Protesters take part in demonstration against expansion of settlements in West Bank Nascent Israeli-Palestinian peace talks are likely to collapse without urgent US intervention, voices on both sides warned ahead of a new visit by Washington's top diplomat. US Secretary of State John Kerry, who is due to arrive late Tuesday for the latest round of talks with Israeli and Palestinian leaders, has kept up a positive front, insisting he is "hopeful" progress can be made "within the next months."
But Israel's top-selling Yediot Aharonot newspaper said Kerry has realised the talks will not result in a deal within nine months and is working on a proposal for an interim agreement to be presented to the two sides early next year.
"Washington is secretly preparing a document aimed at reinvigorating the increasingly faltering Israeli-Palestinian peace talks," wrote Yediot's Alex Fishman, describing it as "an American compromise" between Israel's insistence on an interim agreement and the Palestinian demand for a final status deal.
He said the idea emerged from an October 23 meeting in Rome between Kerry and Israeli Prime Minister Benjamin Netanyahu.
Reports of a new US approach were strengthened on Monday when Zehava Gal-On, head of Israel's leftwing Meretz party, said Washington would unveil its own diplomatic plan in January.
"The Obama administration plans to achieve a diplomatic breakthrough at the beginning of 2014," she told Haaretz newspaper, quoting US, Palestinian and Arab officials.
"The Americans want to move from coordinating between the two sides to a phase of active intervention."
US officials have denied the existence of any plan for an interim agreement, insisting that Washington is still hoping to broker a comprehensive peace deal.
"All major issues have been on the table and all parties remain determined to reach a final status agreement by the end of the nine-month period of negotiations," said State Department spokeswoman Jen Psaki.
The Palestinians have long opposed the idea of an interim deal, pointing to the repeatedly missed deadlines of the Oslo process in the 1990s, and in his September address to the UN General Assembly, Palestinian president Mahmud Abbas ruled out entering the "vortex" of a new interim deal.
Gap between the two sides 'widening'
"The Palestinian and Israeli sides have not yet received the expected US proposals on reaching a breakthrough," a Palestinian source close to the talks told AFP, speaking on condition of anonymity.
"The negotiations are going through a real crisis and the gap between the positions of the two sides is widening, instead of narrowing as it was supposed to," he said.

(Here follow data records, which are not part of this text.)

Relaxed point defects in Bi3AsTe3 (P21/m)

Each is one defect in a periodic cell, named by the atoms that it adds and removes. Nearby atoms may have rearranged, and its site needn't be the most stable one. Unless it was free, the lattice is the bulk crystal's, which may come from another functional.

Cl in place of one Te atom (As8Bi24ClTe23, charge +1), relaxed in r2SCAN+rVV10:
56
Lattice="8.8095 -8.6701 0.1616 -8.8095 -8.6701 -0.1616 0.3536 -8.6701 -12.2449" pbc="T T T"
Te -2.934 -20.564 -10.955
Te -2.936 -11.955 -10.958
Te -7.213 -16.257 -10.855
Te 1.595 -20.568 -10.692
Te 1.654 -16.257 -10.694
Te 5.827 -16.257 -10.733
Te 1.59 -11.951 -10.695
Bi -0.786 -22.792 -10.603
Bi -0.606 -18.505 -10.607
Cl -2.648 -16.256 -10.609
Bi -0.603 -14.01 -10.605
Bi -0.788 -9.724 -10.602
Te -5.297 -14.116 -8.052
Bi -3.262 -11.925 -8.01
Te 3.512 -9.732 -7.892
Te 3.486 -18.43 -7.818
Bi -3.253 -16.258 -7.826
Bi 5.528 -16.257 -7.752
Te 3.486 -14.085 -7.818
Bi 5.547 -11.92 -7.848
As -0.883 -18.446 -7.738
As -0.884 -14.071 -7.738
As -0.926 -9.752 -7.715
As 7.884 -14.095 -7.553
Bi 0.927 -20.622 -7.473
Bi 0.939 -16.258 -7.534
Bi 0.926 -11.894 -7.476
Bi 0.912 -7.588 -7.535
Te -3.207 -16.257 -4.765
As -7.608 -11.937 -4.771
Te -3.206 -11.924 -4.702
As 1.203 -16.256 -4.63
As 1.202 -11.904 -4.611
Te -3.221 -7.588 -4.643
As 1.207 -7.586 -4.623
Bi -0.672 -18.424 -4.472
Bi -5.346 -14.056 -4.517
Bi -0.671 -14.087 -4.473
Te 5.604 -11.92 -4.54
Bi -5.318 -9.766 -4.514
Bi -0.691 -9.736 -4.454
Bi -0.691 -5.436 -4.453
Bi 3.491 -14.077 -4.352
Bi 3.464 -9.787 -4.355
Te -1.158 -14.096 -1.618
Te -5.4 -9.768 -1.559
Te -1.178 -9.726 -1.594
Te -1.178 -5.448 -1.591
Te 7.649 -9.745 -1.457
Bi 1.186 -16.259 -1.43
Te 3.407 -14.081 -1.396
Bi 1.17 -11.927 -1.441
Te 3.423 -9.758 -1.432
Bi 1.171 -7.587 -1.438
Te 3.426 -5.417 -1.433
Bi 1.169 -3.245 -1.44

Cl in place of one Te atom (As8Bi24ClTe23, charge -1), loosely relaxed in r2SCAN+rVV10:
56
Lattice="8.8095 -8.6701 0.1616 -8.8095 -8.6701 -0.1616 0.3536 -8.6701 -12.2449" pbc="T T T"
Te -2.973 -20.567 -10.89
Te -2.945 -16.255 -10.893
Te -2.978 -11.946 -10.884
Te -7.218 -16.255 -10.809
Te 1.625 -20.607 -10.688
Te 5.826 -16.254 -10.739
Te 1.62 -11.903 -10.692
Bi -0.773 -22.752 -10.624
Bi -0.697 -18.468 -10.607
Te 1.632 -16.259 -10.637
Bi -0.701 -14.042 -10.605
Bi -0.777 -9.759 -10.624
Bi -3.116 -16.258 -8.014
Te -5.249 -14.15 -7.926
Bi -3.221 -11.963 -7.919
Te 3.56 -18.43 -7.841
Bi 5.609 -16.255 -7.772
Te 3.559 -14.082 -7.84
Bi 5.586 -11.88 -7.764
Te 3.556 -9.692 -7.765
As -0.808 -18.458 -7.712
As -0.809 -14.058 -7.71
As -0.882 -9.769 -7.698
Bi 1.044 -20.623 -7.472
Bi 0.991 -16.258 -7.465
As 7.929 -14.072 -7.535
Bi 1.039 -11.893 -7.477
Bi 0.905 -7.586 -7.463
Cl -2.461 -16.258 -4.928
As -7.505 -11.924 -4.789
Te -3.111 -7.586 -4.658
As 1.328 -16.257 -4.612
Bi -5.51 -14.653 -4.557
Te -3.14 -12.045 -4.649
As 1.302 -11.923 -4.629
Bi -5.631 -9.783 -4.601
As 0.987 -7.588 -4.603
Bi -0.751 -18.572 -4.524
Bi -0.754 -13.943 -4.523
Te 5.669 -11.802 -4.494
Bi -1.104 -9.849 -4.515
Bi -1.104 -5.324 -4.514
Bi 3.179 -14.064 -4.436
Bi 3.301 -9.193 -4.397
Te -5.314 -9.777 -1.66
Te -1.041 -14.101 -1.593
Te -1.131 -9.805 -1.565
Te -1.131 -5.37 -1.561
Te 3.492 -14.066 -1.488
Te 3.454 -9.64 -1.463
Te 3.46 -5.534 -1.463
Bi 1.24 -16.257 -1.376
Bi 1.302 -11.859 -1.433
Te 7.776 -9.746 -1.432
Bi 1.305 -3.317 -1.433
Bi 1.139 -7.587 -1.348

Cl in place of one Te atom (As8Bi24ClTe23, atomic moments summing to 0.7 μB), relaxed in r2SCAN+rVV10:
56
Lattice="8.8095 -8.6701 0.1616 -8.8095 -8.6701 -0.1616 0.3536 -8.6701 -12.2449" pbc="T T T"
Te -2.977 -20.597 -10.9
Te -2.996 -16.26 -10.876
Te -2.976 -11.917 -10.896
Te -7.204 -16.26 -10.799
Te 1.609 -20.596 -10.656
Te 5.829 -16.26 -10.73
Te 1.609 -11.927 -10.657
Bi -0.772 -22.768 -10.63
Bi -0.734 -18.458 -10.624
Te 1.602 -16.258 -10.637
Bi -0.736 -14.06 -10.625
Bi -0.771 -9.75 -10.629
Bi -3.148 -16.26 -8.004
Te -5.237 -14.105 -7.891
Bi -3.187 -11.933 -7.939
Te 3.564 -18.427 -7.758
Bi 5.624 -16.258 -7.764
Te 3.565 -14.088 -7.754
Bi 5.621 -11.908 -7.781
As -0.83 -18.439 -7.668
As -0.834 -14.077 -7.668
As -0.856 -9.75 -7.676
Te 3.565 -9.739 -7.731
Bi 1.015 -20.613 -7.553
Bi 1.002 -16.257 -7.561
Bi 1.013 -11.903 -7.552
Bi 0.984 -7.585 -7.559
As 7.95 -14.093 -7.515
Cl -2.837 -16.256 -4.769
As -7.492 -11.927 -4.751
Te -3.062 -11.955 -4.667
Te -3.065 -7.585 -4.651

"There have been more than 18 meetings between the negotiators over three months during which the Palestinian side laid out its propositions," he added, saying the Israeli side had listened but had not done the same.
Palestinian officials insist that negotiations to end the conflict must be held on the basis of the lines which existed before the 1967 Middle East War, when Israel seized the Gaza Strip and the West Bank, including east Jerusalem.
The source said the proposition was for a Palestinian state in the West Bank and Gaza, which should be considered a single geographic entity, and safe passage between the two. Its capital would be in east Jerusalem.
The state of Palestine would accept a staged withdrawal of Israeli forces over a period of not more than three years and would agree to limits on its own military capabilities, he said.
"It will not accept any Israeli presence on its land after the end of that period, although it would accept that of a third party," he said, in reference to the possible stationing of peacekeepers in the Jordan Valley or other areas.
Debate over the eastern border with Jordan has increasingly come up in recent months and on Sunday, Netanyahu vowed not to give up a security presence there.
The Palestinian source said the future state would have "sovereignty over its airspace, its border crossings, its ports and its electromagnetic frequencies," adding that it would accept up to a 1.9 percent territorial swap based on the 1967 lines.
The question of the Palestinian refugees should be resolved on the basis of UN Resolution 194 which defines principles for their "right of return," but Israel must also acknowledge its role in the refugee crisis, he added.
The Israeli negotiating position rejects the 1967 lines as a reference point, and also rejects the 1.9 percent proposed by the Palestinians, saying it does not take into account demographic changes since 1967 in reference to its settlement activities, he said.
"Israel's positions amount to zero Palestinian sovereignty over anything, whether that is borders on land, sea, water or air," he said.